If any live web stream of President Barack Obama's State of the Union address happens to go dark Tuesday night, the hacker group Anonymous may be behind it.
The group has promised to "banish" Obama's speech from the Internet because of an executive order he’s expected to sign Wednesday. Designed to address cybersecurity, the order may include provisions from the Cyber Intelligence Sharing and Protection Act (CISPA), the controversial bill that privacy advocates warn will give the government broad powers to snoop on your online presence.

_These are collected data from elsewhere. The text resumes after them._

Relaxed point defects in Mg6Se5S (C2/m)

Each is one defect in a periodic cell, named by the atoms that it adds and removes. Nearby atoms may have rearranged, and its site needn't be the most stable one. Unless it was free, the lattice is the bulk crystal's, which may come from another functional.

La in place of one Mg atom (LaMg23S4Se20, charge -1), relaxed in r2SCAN:
48
Lattice="-5.5423 5.7593 6.2666 -5.5423 -5.7593 6.2666 7.7581 5.7593 6.2693" pbc="T T T"
Se -0.025 0.005 0.046
Se -1.325 2.057 3.064
La 0.084 0.001 4.48
Mg -3.438 -1.905 4.7
Mg -3.44 1.905 4.702
Mg -0.054 3.915 4.676
Se 4.423 3.848 6.24
Se -2.306 -0.005 6.318
Se 1.16 2.003 6.34
Se -2.213 3.83 6.274
Mg -4.4 -3.843 7.818
Mg -4.402 3.854 7.828
Mg -1.077 5.76 7.828
Mg 5.421 5.758 7.813
Mg -1.097 -1.881 7.873
Mg -4.541 0.001 7.876
Mg -1.097 1.881 7.87
Mg 2.267 3.902 7.884
Se -6.864 3.702 9.328
Se -3.356 -1.932 9.408
S -6.671 0 9.41
S -0.039 0.003 9.386
Se -3.355 1.931 9.411
Se 3.291 1.889 9.421
Se 0.036 3.823 9.403
S -3.05 5.759 9.364
S 3.295 5.762 9.393
Se 0.038 7.703 9.403
Mg -2.184 0 10.923
Mg -5.598 1.845 10.942
Mg 1.072 1.855 10.944
Mg -2.186 3.847 10.924
Mg 1.155 5.762 10.939
Mg -2.186 7.672 10.924
Mg 1.074 9.668 10.947
Mg -8.822 0 10.959
Se -4.447 0.002 12.521
Se -7.753 1.926 12.542
Se -1.121 1.909 12.506
Se 2.172 3.834 12.544
Se -1.121 5.759 12.523
Se 2.173 7.687 12.547
Se -4.386 3.764 12.609
Mg -0.053 3.94 14.085
Mg -0.052 7.579 14.084
Mg -3.276 1.86 14.15
Mg -3.413 5.762 14.163
Se -2.252 3.873 15.688

La in place of one Mg atom (LaMg23S4Se20, charge -3), relaxed in r2SCAN:
48
Lattice="-5.5423 5.7593 6.2666 -5.5423 -5.7593 6.2666 7.7581 5.7593 6.2693" pbc="T T T"
Se -1.253 1.832 3.051
Rh 3.355 9.165 9.293
Rh 2.01 3.349 9.942
Rh -0.672 3.355 9.943
Rh 2.021 11.413 9.942
Ti -0.673 11.447 10.027
Rh -2.022 5.534 10.622
Rh 0.678 5.535 10.622
Rh 3.367 5.542 10.625
Rh 0.661 13.602 10.623
Rh -3.354 7.888 11.186
Rh -0.672 7.874 11.181
Rh 2.01 7.888 11.187
Rh 4.703 7.886 11.197
Rh 0.674 1.972 11.765
Rh -2.003 9.999 11.773
Rh 0.656 10.001 11.773
Rh 3.354 10.036 11.764
Rh -3.357 6.032 12.848
Rh -0.675 6.025 12.847
Rh 2.007 6.032 12.849
Rh -0.675 14.099 12.857
Rh -2.019 3.867 13.393
Rh 0.671 3.866 13.394
Rh -2.012 11.935 13.371
Rh 0.664 11.935 13.373
Rh -0.676 1.535 13.994
Rh -3.368 9.609 14.014
Rh -0.676 9.599 14.003
Rh 2.016 9.608 14.013
Rh -4.704 7.409 14.669
Rh -2.017 7.41 14.668
Rh 0.67 7.409 14.669
Rh 3.356 7.409 14.669
Rh -3.362 5.155 15.31
Rh -0.674 5.156 15.313
Rh 2.015 5.154 15.311
Rh -0.673 13.216 15.31
Rh 0.669 2.912 15.918
Rh -2.017 10.975 15.912
Rh 0.67 10.976 15.912
Rh 3.358 10.974 15.919
Rh -3.361 8.747 16.55
Rh -0.673 8.745 16.55
Rh 2.015 8.747 16.55
Rh 4.702 8.745 16.55
Rh -2.016 6.504 17.207
Rh 0.671 6.504 17.207
Rh 3.358 6.503 17.207
Rh 0.671 14.565 17.207
Rh -0.675 4.244 17.821
Rh 2.013 4.245 17.822
Rh -0.675 12.307 17.822
Rh 2.012 12.307 17.822
Rh 0.67 2.025 18.458
Rh -2.017 10.087 18.457
Rh 0.67 10.087 18.456
Rh 3.357 10.087 18.458
Rh -3.36 7.867 19.089
Rh -0.672 7.865 19.089
Rh 2.016 7.867 19.089
Rh 4.703 7.866 19.09
Rh -2.018 5.606 19.704
Rh 0.67 5.606 19.705
Rh 3.357 5.606 19.704
Rh 0.67 13.668 19.704
Rh -0.674 3.366 20.364
Rh 2.014 3.365 20.365
Rh -0.674 11.427 20.364
Rh 2.013 11.428 20.365
Rh 0.67 1.14 20.997
Rh -2.017 9.201 20.996
Rh 0.67 9.201 20.996
Rh 3.358 9.201 20.997
Rh -3.361 6.953 21.597
Rh -0.673 6.954 21.596
Rh 2.014 6.953 21.597
Rh -0.673 15.016 21.597
Rh -2.017 4.702 22.244
Rh 0.67 4.702 22.244
Rh -2.017 12.764 22.244
Rh 0.67 12.764 22.244

A periodic cell (Rh151Ti), relaxed in r2SCAN with the first 24 atoms held:
152
Lattice="5.3749 8.0623 0 -5.3749 8.0623 0 0 0 24.6096" pbc="T T T"
Rh 0.672 2.05 0.546
Rh -2.016 10.112 0.546
Rh 0.672 10.112 0.546
Rh 3.359 10.112 0.546
Rh -0.672 4.211 1.101
Rh 2.016 4.21 1.101
Rh -0.672 12.273 1.101
Rh 2.016 12.273 1.101
Rh -2.016 6.545 1.684
Rh 0.672 6.545 1.684
Rh 3.359 6.545 1.684
Rh 0.672 14.607 1.684
Rh -0.672 2.514 22.925
Rh -3.359 10.576 22.925
Rh -0.672 10.576 22.925
Rh 2.016 10.576 22.925
Rh -4.703 8.241 23.508
Rh -2.016 8.241 23.508
Rh 0.672 8.241 23.508
Rh 3.359 8.241 23.508
Rh -3.359 6.081 24.064
Rh -0.672 6.081 24.064
Rh 2.016 6.081 24.064
Rh -0.672 14.143 24.064
Rh -3.361 8.731 2.363
Rh -0.672 8.731 2.363
Rh 2.014 8.731 2.366
Rh 4.702 8.731 2.366
Rh 0.671 2.92 3.01
Rh -2.016 10.982 3.016
Rh 0.671 10.982 3.01
Rh 3.358 10.983 3.013
Rh -3.362 5.169 3.611
Rh -0.671 5.169 3.611
Rh 2.017 5.17 3.608
Rh -0.675 13.233 3.607
Rh -2.017 7.388 4.227
Rh 0.668 7.396 4.25
Rh 3.357 7.394 4.248
Rh -4.703 7.396 4.25
Rh -0.671 1.573 4.905
Rh -3.358 9.637 4.904
Rh -0.675 9.637 4.905
Rh 2.012 9.636 4.905
Rh -2.015 3.838 5.521
Rh 0.661 3.844 5.5
Rh -2.015 11.893 5.52
Rh 0.684 11.906 5.5
Rh -3.357 6.058 6.158
Rh -0.675 6.057 6.157
Rh 2.012 6.052 6.157
Rh -0.669 14.113 6.157
Rh -4.698 8.277 6.791
Rh -2.017 8.288 6.805
Rh 0.664 8.277 6.791
Rh 3.358 8.275 6.79
Rh -0.67 2.471 7.399
Rh -3.354 10.528 7.414
Rh -0.678 10.528 7.414
Rh 2.014 10.533 7.399
Rh 0.684 4.689 8.05
Rh 0.659 12.751 8.049
Rh -2.016 4.714 8.061
Rh -2.016 12.768 8.062
Rh -3.354 6.949 8.7
Rh -0.678 6.947 8.699
Rh 2.01 6.934 8.702
Rh -0.668 14.995 8.702
Rh 0.69 1.122 9.297
Ti -2.016 9.152 9.307
Rh 0.653 9.185 9.296
Rh 3.359 9.182 9.291
Rh -0.669 3.38 9.931
Rh 2.023 3.36 9.934
Rh -0.682 11.422 9.934
Rh 2.011 11.443 9.931
Rh -2.017 5.578 10.616
Rh 0.663 5.577 10.621
Rh 3.358 5.555 10.623
Rh 0.678 13.641 10.621
Rh -3.373 7.902 11.214
Rh -0.659 7.902 11.213
Rh 2.02 7.901 11.209
Rh 4.696 7.9 11.209
Rh 3.357 10.059 11.748
Rh 0.674 1.995 11.754
Rh -2.018 10.038 11.76
Rh 0.664 10.058 11.755
Rh 2.008 6.014 12.849
Rh -0.673 14.076 12.848
Rh -3.356 5.994 12.853
Rh -0.682 5.994 12.854
Rh -2.018 3.841 13.415
Rh 0.673 3.851 13.413
Rh -2.017 11.923 13.41
Rh 0.666 11.914 13.413
Rh -0.678 1.511 13.979
Rh -3.366 9.574 13.988
Rh -0.675 9.573 13.988
Rh 2.013 9.573 13.978
Rh -4.705 7.388 14.668
Rh -2.018 7.387 14.668
Rh 0.669 7.389 14.668
Rh 3.357 7.391 14.669
Rh -3.362 5.138 15.321
Rh -0.673 5.138 15.321
Rh 2.015 5.143 15.32
Rh -0.674 13.205 15.32
Rh 0.671 2.892 15.917
Rh -2.017 10.954 15.91
Rh 0.669 10.954 15.917
Rh 3.357 10.952 15.918
Rh -3.36 8.731 16.547
Rh -0.674 8.731 16.548
Rh 2.014 8.731 16.547
Rh 4.703 8.731 16.548
Rh -2.017 6.492 17.209
Rh 0.671 6.492 17.21
Rh 3.358 6.493 17.21
Rh 0.671 14.555 17.21
Rh -0.675 4.23 17.823
Rh 2.013 4.231 17.822
Rh -0.676 12.293 17.823
Rh 2.012 12.293 17.824
Rh 0.67 2.013 18.457
Rh -2.017 10.075 18.457
Rh 0.67 10.075 18.457
Rh 3.357 10.074 18.456
Rh -3.359 7.857 19.091
Rh -0.672 7.857 19.091
Rh 2.015 7.857 19.091
Rh 4.703 7.857 19.091
Rh -2.018 5.596 19.704
Rh 0.669 5.596 19.704
Rh 3.357 5.596 19.704
Rh 0.67 13.659 19.704
Rh -0.674 3.357 20.365
Rh 2.013 3.357 20.365
Rh -0.675 11.42 20.365
Rh 2.013 11.419 20.365
Rh 0.67 1.133 20.998
Rh -2.017 9.196 20.997
Rh 0.67 9.196 20.998
Rh 3.358 9.196 20.998
Rh -3.361 6.948 21.596
Rh -0.673 6.949 21.596
Rh 2.014 6.948 21.596
Rh -0.674 15.011 21.596
Rh -2.017 4.699 22.246
Rh 0.67 4.698 22.244
Rh -2.017 12.761 22.245
Rh 0.67 12.761 22.245

A periodic cell (Rh151Ti), relaxed in r2SCAN with the first 24 atoms held:
152
Lattice="5.3749 8.0623 0 -5.3749 8.0623 0 0 0 24.6096" pbc="T T T"
Rh 0.672 2.05 0.546
Rh -2.016 10.112 0.546
Rh 0.672 10.112 0.546
Rh 3.359 10.112 0.546
Rh -0.672 4.211 1.101
Rh 2.016 4.21 1.101
Rh -0.672 12.273 1.101
Rh 2.016 12.273 1.101
Rh -2.016 6.545 1.684
Rh 0.672 6.545 1.684
Rh 3.359 6.545 1.684
Rh 0.672 14.607 1.684
Rh -0.672 2.514 22.925
Rh -3.359 10.576 22.925
Rh -0.672 10.576 22.925
Rh 2.016 10.576 22.925
Rh -4.703 8.241 23.508
Rh -2.016 8.241 23.508
Rh 0.672 8.241 23.508
Rh 3.359 8.241 23.508
Rh -3.359 6.081 24.064
Rh -0.672 6.081 24.064
Rh 2.016 6.081 24.064
Rh -0.672 14.143 24.064
Rh -3.361 8.728 2.362
Rh -0.671 8.728 2.361
Rh 2.016 8.728 2.364
Rh 4.701 8.728 2.364
Rh 0.671 2.919 3.012
Rh -2.016 10.975 3.018
Rh 0.672 10.981 3.012
Rh 3.358 10.983 3.011
Rh -3.36 5.166 3.609
Rh -0.672 5.166 3.609
Rh 2.014 5.167 3.608
Rh -0.671 13.229 3.608
Rh -4.705 7.388 4.244
Rh -2.017 7.388 4.245
Rh 0.671 7.388 4.243
Rh 3.358 7.388 4.254
Rh -0.676 1.567 4.903
Rh -3.362 9.627 4.902
Rh -0.672 9.627 4.901
Rh 2.017 9.629 4.903
Rh -2.015 3.827 5.519
Rh 0.673 3.827 5.521
Rh -2.015 11.887 5.497
Rh 0.671 11.89 5.521
Rh -3.361 6.049 6.153
Rh -0.67 6.049 6.154
Rh 2.015 6.051 6.158
Rh -0.671 14.114 6.159
Rh -4.693 8.278 6.767
Rh -2.016 8.271 6.79
Rh 0.659 8.279 6.767
Rh 3.358 8.261 6.796
Rh -0.668 2.46 7.403
Rh -3.356 10.528 7.403
Rh -0.674 10.527 7.402
Rh 2.013 10.523 7.404
Rh -2.014 4.709 8.06
Rh 0.68 4.708 8.059
Rh -2.015 12.782 8.055
Rh 0.665 12.77 8.059
Rh -3.361 6.926 8.699
Rh -0.669 6.926 8.699
Rh 2.027 6.907 8.747
Rh -0.683 14.969 8.747
Rh 0.658 1.082 9.286
Rh 0.685 9.143 9.287
Rh -2.016 9.178 9.295
Rh 3.359 9.166 9.291
Rh -0.668 3.364 9.93
Rh 2.014 3.382 9.931
Rh -0.669 11.443 9.93
Rh 2.011 11.428 9.931
Rh -2.016 5.547 10.627
Rh 0.672 5.542 10.629
Ti 3.358 5.498 10.631
Rh 0.67 13.605 10.629
Rh -3.363 7.903 11.207
Rh -0.668 7.902 11.207
Rh 2.025 7.907 11.223
Rh 4.695 7.904 11.219
Rh 0.675 2.008 11.753
Rh -2.017 10.071 11.751
Rh 0.665 10.07 11.754
Rh 3.358 10.07 11.754
Rh 2.013 6.003 12.842
Rh -0.676 14.067 12.842
Rh -3.367 6.025 12.85
Rh -0.67 6.025 12.85
Rh -2.018 3.869 13.404
Rh 0.671 3.864 13.407
Rh -2.018 11.926 13.413
Rh 0.668 11.928 13.406
Rh -0.676 1.519 13.982
Rh -3.36 9.587 13.979
Rh -0.679 9.587 13.98
Rh 2.012 9.581 13.981
Rh -4.697 7.412 14.679
Rh -2.017 7.403 14.669
Rh 0.662 7.412 14.679
Rh 3.357 7.396 14.655
Rh 2.018 5.149 15.318
Rh -3.363 5.151 15.316
Rh -0.67 5.151 15.315
Rh -0.677 13.211 15.318
Rh 0.67 2.901 15.914
Rh -2.018 10.957 15.925
Rh 0.67 10.963 15.914
Rh 3.357 10.963 15.912
Rh -3.362 8.738 16.549
Rh -0.671 8.739 16.549
Rh 2.017 8.74 16.548
Rh 4.699 8.739 16.548
Rh -2.017 6.498 17.209
Rh 0.671 6.499 17.21
Rh 3.358 6.499 17.204
Rh 0.671 14.561 17.21
Rh -0.675 4.237 17.821
Rh 2.012 4.237 17.825
Rh -0.674 12.299 17.824
Rh 2.012 12.299 17.821
Rh 0.67 2.019 18.457
Rh -2.017 10.078 18.455
Rh 0.67 10.081 18.457
Rh 3.358 10.082 18.457
Rh -3.36 7.862 19.092
Rh -0.672 7.861 19.092
Rh 2.015 7.862 19.09
Rh 4.702 7.862 19.09
Rh -2.018 5.601 19.704
Rh 0.669 5.601 19.705
Rh 3.357 5.6 19.703
Rh 0.67 13.663 19.705
Rh -0.674 3.361 20.365
Rh 2.012 3.361 20.366
Rh -0.673 11.423 20.366
Rh 2.013 11.424 20.365
Rh 0.67 1.137 20.998
Rh -2.017 9.199 20.996
Rh 0.671 9.199 20.998
Rh 3.358 9.199 20.997
Rh -3.361 6.951 21.596
Rh -0.673 6.951 21.596
Rh 2.014 6.951 21.596
Rh -0.673 15.013 21.596
Rh -2.017 4.701 22.245
Rh 0.67 4.701 22.245
Rh -2.017 12.764 22.244
Rh 0.67 12.763 22.245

"Anonymous has reached a verdict of no confidence in this executive order and the plans to reintroduce the CISPA bill to Congress on the same day," Anonymous wrote in a statement. "So as not to infringe upon the President’s free speech, subsequent broadcasts will be allowed to pass unhindered. This action is being taken to underline a fact that appears to be sorely unrecognized by the Obama Administration—that the Internet is a sovereign territory, and does not fall under the jurisdiction of any nation state."
It is unclear what exactly will be included in Obama's executive order, but according to a previously leaked draft, it would actually have provisions to mitigate some privacy advocates’ biggest concerns with CISPA. The White House has even threatened to veto that bill, specifically citing privacy concerns, if it ever passes both houses of Congress. He hasn’t reaffirmed that threat in recent months, though.
Anonymous has been building hype around its attach using the Twitter hashtag #opSOTU, which has been mentioned more than 2,000 times over the past 10 hours. While most of the tweets have just linked to news stories on the impending attack, a few others expressed doubt over its scope.
"In order to block all web feeds, Anonymous will have 2 successfully hack ABC News, Yahoo News and the White House’s official channel," @AnonSt0ner tweeted.
Obama's State of the Union address will begin at 9pm ET.